◆ Try it: The answer consists solely of the listing's lines from the first through the line containing "Simulated; not a measurement.", each reproduced exactly.

◆ Raw data:
***

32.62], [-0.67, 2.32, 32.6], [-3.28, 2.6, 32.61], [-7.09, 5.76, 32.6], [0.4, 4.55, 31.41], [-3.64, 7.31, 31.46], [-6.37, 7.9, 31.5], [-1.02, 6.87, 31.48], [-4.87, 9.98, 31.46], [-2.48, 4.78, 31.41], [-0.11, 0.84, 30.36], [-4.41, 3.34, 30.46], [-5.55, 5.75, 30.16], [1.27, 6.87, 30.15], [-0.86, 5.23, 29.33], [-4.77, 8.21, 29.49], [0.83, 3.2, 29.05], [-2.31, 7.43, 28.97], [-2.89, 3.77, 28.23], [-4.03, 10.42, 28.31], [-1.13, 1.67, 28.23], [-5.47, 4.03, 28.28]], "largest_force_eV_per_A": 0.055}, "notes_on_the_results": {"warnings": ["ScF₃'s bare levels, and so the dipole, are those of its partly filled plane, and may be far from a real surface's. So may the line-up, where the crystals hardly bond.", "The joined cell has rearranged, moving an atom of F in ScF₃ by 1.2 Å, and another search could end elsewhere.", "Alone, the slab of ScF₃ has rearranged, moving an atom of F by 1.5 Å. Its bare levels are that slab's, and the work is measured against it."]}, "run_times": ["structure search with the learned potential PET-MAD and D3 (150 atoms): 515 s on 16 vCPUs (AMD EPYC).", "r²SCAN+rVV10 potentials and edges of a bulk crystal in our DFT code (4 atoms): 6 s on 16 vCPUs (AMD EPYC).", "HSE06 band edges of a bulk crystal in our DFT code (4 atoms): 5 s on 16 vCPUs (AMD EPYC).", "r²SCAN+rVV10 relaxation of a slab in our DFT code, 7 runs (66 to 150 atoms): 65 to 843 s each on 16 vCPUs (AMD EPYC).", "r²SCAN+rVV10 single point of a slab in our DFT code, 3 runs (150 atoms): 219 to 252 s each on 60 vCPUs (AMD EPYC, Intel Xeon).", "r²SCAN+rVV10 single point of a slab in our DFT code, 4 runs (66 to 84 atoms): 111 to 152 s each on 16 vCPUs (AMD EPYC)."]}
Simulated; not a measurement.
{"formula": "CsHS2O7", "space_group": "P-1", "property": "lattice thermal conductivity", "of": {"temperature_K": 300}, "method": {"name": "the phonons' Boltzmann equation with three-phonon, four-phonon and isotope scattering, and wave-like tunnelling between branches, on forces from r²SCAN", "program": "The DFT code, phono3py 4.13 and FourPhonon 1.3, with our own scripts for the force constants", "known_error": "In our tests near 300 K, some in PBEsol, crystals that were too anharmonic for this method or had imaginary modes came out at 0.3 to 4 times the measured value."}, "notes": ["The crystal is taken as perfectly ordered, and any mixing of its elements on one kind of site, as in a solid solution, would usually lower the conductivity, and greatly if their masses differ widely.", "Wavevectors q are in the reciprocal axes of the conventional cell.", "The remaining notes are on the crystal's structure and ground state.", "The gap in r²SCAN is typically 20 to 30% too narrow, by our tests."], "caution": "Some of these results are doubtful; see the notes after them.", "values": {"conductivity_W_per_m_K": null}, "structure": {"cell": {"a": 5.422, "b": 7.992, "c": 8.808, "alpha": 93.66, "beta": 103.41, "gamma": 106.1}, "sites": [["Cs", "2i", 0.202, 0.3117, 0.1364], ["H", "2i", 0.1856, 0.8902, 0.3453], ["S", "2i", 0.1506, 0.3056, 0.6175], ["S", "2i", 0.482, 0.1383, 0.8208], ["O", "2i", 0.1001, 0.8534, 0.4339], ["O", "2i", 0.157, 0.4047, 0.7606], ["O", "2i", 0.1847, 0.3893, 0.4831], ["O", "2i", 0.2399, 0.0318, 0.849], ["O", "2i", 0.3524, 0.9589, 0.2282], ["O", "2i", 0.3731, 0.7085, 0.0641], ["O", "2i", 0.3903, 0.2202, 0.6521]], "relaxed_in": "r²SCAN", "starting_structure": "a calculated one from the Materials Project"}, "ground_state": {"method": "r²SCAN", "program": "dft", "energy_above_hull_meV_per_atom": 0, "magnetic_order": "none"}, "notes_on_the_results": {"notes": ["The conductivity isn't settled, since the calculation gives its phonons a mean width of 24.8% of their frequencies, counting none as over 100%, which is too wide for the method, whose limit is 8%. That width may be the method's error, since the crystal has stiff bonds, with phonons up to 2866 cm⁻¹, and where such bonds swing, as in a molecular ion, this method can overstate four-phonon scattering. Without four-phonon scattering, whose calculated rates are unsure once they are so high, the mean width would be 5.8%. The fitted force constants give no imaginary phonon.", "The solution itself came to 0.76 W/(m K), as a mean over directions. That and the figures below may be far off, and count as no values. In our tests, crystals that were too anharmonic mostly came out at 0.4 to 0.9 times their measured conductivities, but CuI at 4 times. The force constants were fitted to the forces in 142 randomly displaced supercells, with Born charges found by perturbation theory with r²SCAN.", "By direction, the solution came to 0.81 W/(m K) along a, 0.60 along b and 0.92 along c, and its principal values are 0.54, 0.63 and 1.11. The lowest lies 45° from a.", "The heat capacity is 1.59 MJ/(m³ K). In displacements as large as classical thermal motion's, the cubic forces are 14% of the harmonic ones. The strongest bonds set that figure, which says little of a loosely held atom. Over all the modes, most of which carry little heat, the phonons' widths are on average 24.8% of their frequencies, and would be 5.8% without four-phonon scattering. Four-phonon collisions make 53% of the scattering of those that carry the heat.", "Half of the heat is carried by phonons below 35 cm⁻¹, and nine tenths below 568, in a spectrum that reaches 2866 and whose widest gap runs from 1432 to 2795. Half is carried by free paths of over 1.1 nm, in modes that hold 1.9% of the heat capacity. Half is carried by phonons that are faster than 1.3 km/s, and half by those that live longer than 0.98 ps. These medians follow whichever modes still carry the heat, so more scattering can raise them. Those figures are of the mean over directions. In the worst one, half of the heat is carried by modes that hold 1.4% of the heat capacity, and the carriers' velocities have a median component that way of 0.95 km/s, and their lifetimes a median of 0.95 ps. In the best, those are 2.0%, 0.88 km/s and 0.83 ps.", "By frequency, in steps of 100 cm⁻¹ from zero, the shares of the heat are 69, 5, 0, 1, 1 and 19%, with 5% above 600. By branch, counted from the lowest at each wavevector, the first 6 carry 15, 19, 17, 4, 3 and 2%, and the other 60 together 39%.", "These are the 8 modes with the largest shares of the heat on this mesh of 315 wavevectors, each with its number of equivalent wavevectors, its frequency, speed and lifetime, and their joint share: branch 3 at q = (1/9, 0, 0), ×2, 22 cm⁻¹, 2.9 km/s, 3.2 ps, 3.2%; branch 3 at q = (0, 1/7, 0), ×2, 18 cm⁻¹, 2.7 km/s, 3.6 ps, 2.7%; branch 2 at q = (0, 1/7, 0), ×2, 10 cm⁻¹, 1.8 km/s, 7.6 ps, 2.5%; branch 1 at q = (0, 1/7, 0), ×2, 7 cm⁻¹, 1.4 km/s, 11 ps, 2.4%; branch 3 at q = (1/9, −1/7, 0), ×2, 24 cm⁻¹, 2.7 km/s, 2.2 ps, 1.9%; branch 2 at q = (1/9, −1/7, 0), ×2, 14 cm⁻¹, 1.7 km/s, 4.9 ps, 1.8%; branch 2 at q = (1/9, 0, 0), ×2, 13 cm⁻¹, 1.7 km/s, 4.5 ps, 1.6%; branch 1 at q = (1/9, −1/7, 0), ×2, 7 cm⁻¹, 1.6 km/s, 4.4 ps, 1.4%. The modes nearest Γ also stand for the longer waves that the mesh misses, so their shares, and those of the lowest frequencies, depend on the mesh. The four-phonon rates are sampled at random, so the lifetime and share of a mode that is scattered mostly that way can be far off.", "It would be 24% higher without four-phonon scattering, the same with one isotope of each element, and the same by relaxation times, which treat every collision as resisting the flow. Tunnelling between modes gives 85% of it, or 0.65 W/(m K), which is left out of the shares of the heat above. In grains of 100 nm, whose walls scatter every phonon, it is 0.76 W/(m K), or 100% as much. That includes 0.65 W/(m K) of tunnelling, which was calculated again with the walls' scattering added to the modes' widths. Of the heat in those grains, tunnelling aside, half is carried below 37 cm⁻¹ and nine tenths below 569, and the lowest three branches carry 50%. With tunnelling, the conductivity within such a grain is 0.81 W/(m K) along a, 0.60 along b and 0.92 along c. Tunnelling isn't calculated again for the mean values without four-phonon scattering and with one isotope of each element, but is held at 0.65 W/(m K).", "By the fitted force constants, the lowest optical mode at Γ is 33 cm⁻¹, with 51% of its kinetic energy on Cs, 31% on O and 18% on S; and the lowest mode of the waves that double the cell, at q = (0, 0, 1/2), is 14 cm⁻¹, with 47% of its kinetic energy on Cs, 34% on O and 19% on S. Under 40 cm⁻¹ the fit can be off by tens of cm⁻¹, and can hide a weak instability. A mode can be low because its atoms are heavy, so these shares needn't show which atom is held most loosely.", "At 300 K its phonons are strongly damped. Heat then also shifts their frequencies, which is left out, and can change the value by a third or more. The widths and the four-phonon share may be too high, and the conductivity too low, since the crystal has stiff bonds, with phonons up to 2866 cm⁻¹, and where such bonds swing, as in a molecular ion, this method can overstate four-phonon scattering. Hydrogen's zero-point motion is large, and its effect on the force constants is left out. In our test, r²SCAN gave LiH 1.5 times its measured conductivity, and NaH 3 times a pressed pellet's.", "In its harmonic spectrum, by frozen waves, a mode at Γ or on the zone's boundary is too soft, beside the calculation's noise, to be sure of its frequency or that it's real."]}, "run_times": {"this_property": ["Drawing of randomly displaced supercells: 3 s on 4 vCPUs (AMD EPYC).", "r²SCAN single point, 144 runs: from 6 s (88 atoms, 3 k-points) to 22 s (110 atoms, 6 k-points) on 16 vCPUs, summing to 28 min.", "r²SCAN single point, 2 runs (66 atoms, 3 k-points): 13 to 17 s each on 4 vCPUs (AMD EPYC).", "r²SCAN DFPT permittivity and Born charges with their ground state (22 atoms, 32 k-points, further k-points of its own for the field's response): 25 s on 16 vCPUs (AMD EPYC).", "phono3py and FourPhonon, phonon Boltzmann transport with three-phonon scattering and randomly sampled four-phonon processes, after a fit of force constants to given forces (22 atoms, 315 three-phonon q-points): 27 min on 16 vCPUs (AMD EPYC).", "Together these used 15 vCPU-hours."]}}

***

◆ Expected answer:
32.62], [-0.67, 2.32, 32.6], [-3.28, 2.6, 32.61], [-7.09, 5.76, 32.6], [0.4, 4.55, 31.41], [-3.64, 7.31, 31.46], [-6.37, 7.9, 31.5], [-1.02, 6.87, 31.48], [-4.87, 9.98, 31.46], [-2.48, 4.78, 31.41], [-0.11, 0.84, 30.36], [-4.41, 3.34, 30.46], [-5.55, 5.75, 30.16], [1.27, 6.87, 30.15], [-0.86, 5.23, 29.33], [-4.77, 8.21, 29.49], [0.83, 3.2, 29.05], [-2.31, 7.43, 28.97], [-2.89, 3.77, 28.23], [-4.03, 10.42, 28.31], [-1.13, 1.67, 28.23], [-5.47, 4.03, 28.28]], "largest_force_eV_per_A": 0.055}, "notes_on_the_results": {"warnings": ["ScF₃'s bare levels, and so the dipole, are those of its partly filled plane, and may be far from a real surface's. So may the line-up, where the crystals hardly bond.", "The joined cell has rearranged, moving an atom of F in ScF₃ by 1.2 Å, and another search could end elsewhere.", "Alone, the slab of ScF₃ has rearranged, moving an atom of F by 1.5 Å. Its bare levels are that slab's, and the work is measured against it."]}, "run_times": ["structure search with the learned potential PET-MAD and D3 (150 atoms): 515 s on 16 vCPUs (AMD EPYC).", "r²SCAN+rVV10 potentials and edges of a bulk crystal in our DFT code (4 atoms): 6 s on 16 vCPUs (AMD EPYC).", "HSE06 band edges of a bulk crystal in our DFT code (4 atoms): 5 s on 16 vCPUs (AMD EPYC).", "r²SCAN+rVV10 relaxation of a slab in our DFT code, 7 runs (66 to 150 atoms): 65 to 843 s each on 16 vCPUs (AMD EPYC).", "r²SCAN+rVV10 single point of a slab in our DFT code, 3 runs (150 atoms): 219 to 252 s each on 60 vCPUs (AMD EPYC, Intel Xeon).", "r²SCAN+rVV10 single point of a slab in our DFT code, 4 runs (66 to 84 atoms): 111 to 152 s each on 16 vCPUs (AMD EPYC)."]}
Simulated; not a measurement.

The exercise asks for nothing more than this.